For the younger students in Year 8 or 9 choosing their options, we can discuss with them the reality of the labour market, and acknowledge the lack of complete data sets to aid their decisions (which is why they need to use more than one source of LMI to cross reference) and explain to them how careers evolve. They need to understand that jobs will change, there will be new ones and some old ones will decline. We must remember they are not expected to know what they wish to do at twelve or thirteen and that this is normal, when we look at developmental theories of guidance.

We can also give them tools and concepts to help prepare them, such as discussing the benefits of selecting a wide range of option choices, and help them to undertake careers research to widen their understanding of what is out there and how the labour market is changing; this of course requires better access to high quality and reliable labour market information. We can also give them the facts regarding which subjects can be picked up later at A-level if not taken for GCSE (e.g. Business) and which can’t (e.g. MFL). This must sit alongside guidance with regards how some jobs require essential subjects.
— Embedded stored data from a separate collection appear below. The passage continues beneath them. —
Relaxed structures: CaC4O4

In CaC4O4, every Ca atom was replaced by Mg, Sr or Ba. Each began in the structure of CaC4O4, and the atoms and the lattice relaxed within its symmetry.

MgC4O4 (I41/amd), unstable to distortion according to a learned potential, relaxed in PBEsol (VASP):
{"group": "I4_1/amd", "origin": 2, "cell": {"a": 6.258, "c": 10.425}, "sites": [["C", "8e", 0, 0.25, 0.0709], ["C", "8e", 0, 0.25, 0.8166], ["Mg", "4b", 0, 0.25, 0.375], ["O", "16h", 0, 0.073, 0.6207]]}

MgC4O4 (I41/amd), unstable to distortion according to a learned potential, relaxed in r2SCAN (VASP):
{"group": "I4_1/amd", "origin": 2, "cell": {"a": 6.243, "c": 10.433}, "sites": [["C", "8e", 0, 0.25, 0.0704], ["C", "8e", 0, 0.25, 0.8171], ["Mg", "4b", 0, 0.25, 0.375], ["O", "16h", 0, 0.0729, 0.6217]]}

SrC4O4 (I41/amd), relaxed in PBEsol (VASP):
{"group": "I4_1/amd", "origin": 2, "cell": {"a": 7.243, "c": 10.323}, "sites": [["C", "8e", 0, 0.25, 0.0735], ["C", "8e", 0, 0.25, 0.816], ["O", "16h", 0, 0.096, 0.6181], ["Sr", "4b", 0, 0.25, 0.375]]}

SrC4O4 (I41/amd), relaxed in r2SCAN (VASP):
{"group": "I4_1/amd", "origin": 2, "cell": {"a": 7.255, "c": 10.339}, "sites": [["C", "8e", 0, 0.25, 0.0729], ["C", "8e", 0, 0.25, 0.8165], ["O", "16h", 0, 0.0967, 0.6191], ["Sr", "4b", 0, 0.25, 0.375]]}

BaC4O4 (I41/amd), relaxed in PBEsol (VASP):
{"group": "I4_1/amd", "origin": 2, "cell": {"a": 7.584, "c": 10.565}, "sites": [["Ba", "4a", 0, 0.25, 0.875], ["C", "8e", 0, 0.25, 0.1806], ["C", "8e", 0, 0.25, 0.3173], ["O", "16h", 0, 0.1023, 0.1241]]}

BaC4O4 (I41/amd), relaxed in r2SCAN (VASP):
{"group": "I4_1/amd", "origin": 2, "cell": {"a": 7.615, "c": 10.608}, "sites": [["Ba", "4a", 0, 0.25, 0.875], ["C", "8e", 0, 0.25, 0.1816], ["C", "8e", 0, 0.25, 0.3179], ["O", "16h", 0, 0.1033, 0.1258]]}

SrC4O4 (I41/amd), held on the lattice of CaC4O4, relaxed in HSE06 (VASP):
{"group": "I4_1/amd", "origin": 2, "cell": {"a": 6.936, "c": 10.245}, "sites": [["C", "8e", 0, 0.25, 0.0737], ["C", "8e", 0, 0.25, 0.8164], ["O", "16h", 0, 0.0921, 0.6183], ["Sr", "4b", 0, 0.25, 0.375]]}

SrC4O4 (I41/amd), held on the lattice of CaC4O4, relaxed in PBEsol (VASP):
{"group": "I4_1/amd", "origin": 2, "cell": {"a": 6.896, "c": 10.225}, "sites": [["C", "8e", 0, 0.25, 0.074], ["C", "8e", 0, 0.25, 0.8157], ["O", "16h", 0, 0.0904, 0.6167], ["Sr", "4b", 0, 0.25, 0.375]]}

SrC4O4 (I41/amd), held on the lattice of CaC4O4, relaxed in r2SCAN (VASP):
{"group": "I4_1/amd", "origin": 2, "cell": {"a": 6.915, "c": 10.22}, "sites": [["C", "8e", 0, 0.25, 0.0737], ["C", "8e", 0, 0.25, 0.816], ["O", "16h", 0, 0.0912, 0.6174], ["Sr", "4b", 0, 0.25, 0.375]]}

As educationalists, we also have a duty to preface any message we give with the facts, to ensure it is balanced. Journalists are required to present both sides of any story, so should we, otherwise, it will be to the detriment of future generations. It is these messages which students pick up on in school; a throw away comment by a teacher can have huge consequences on the decisions that young people make. So let us make every comment count and be careful of the messages we send out to those in our care. We need to ensure they are balanced, informed and not one sided, based on pride or prejudice.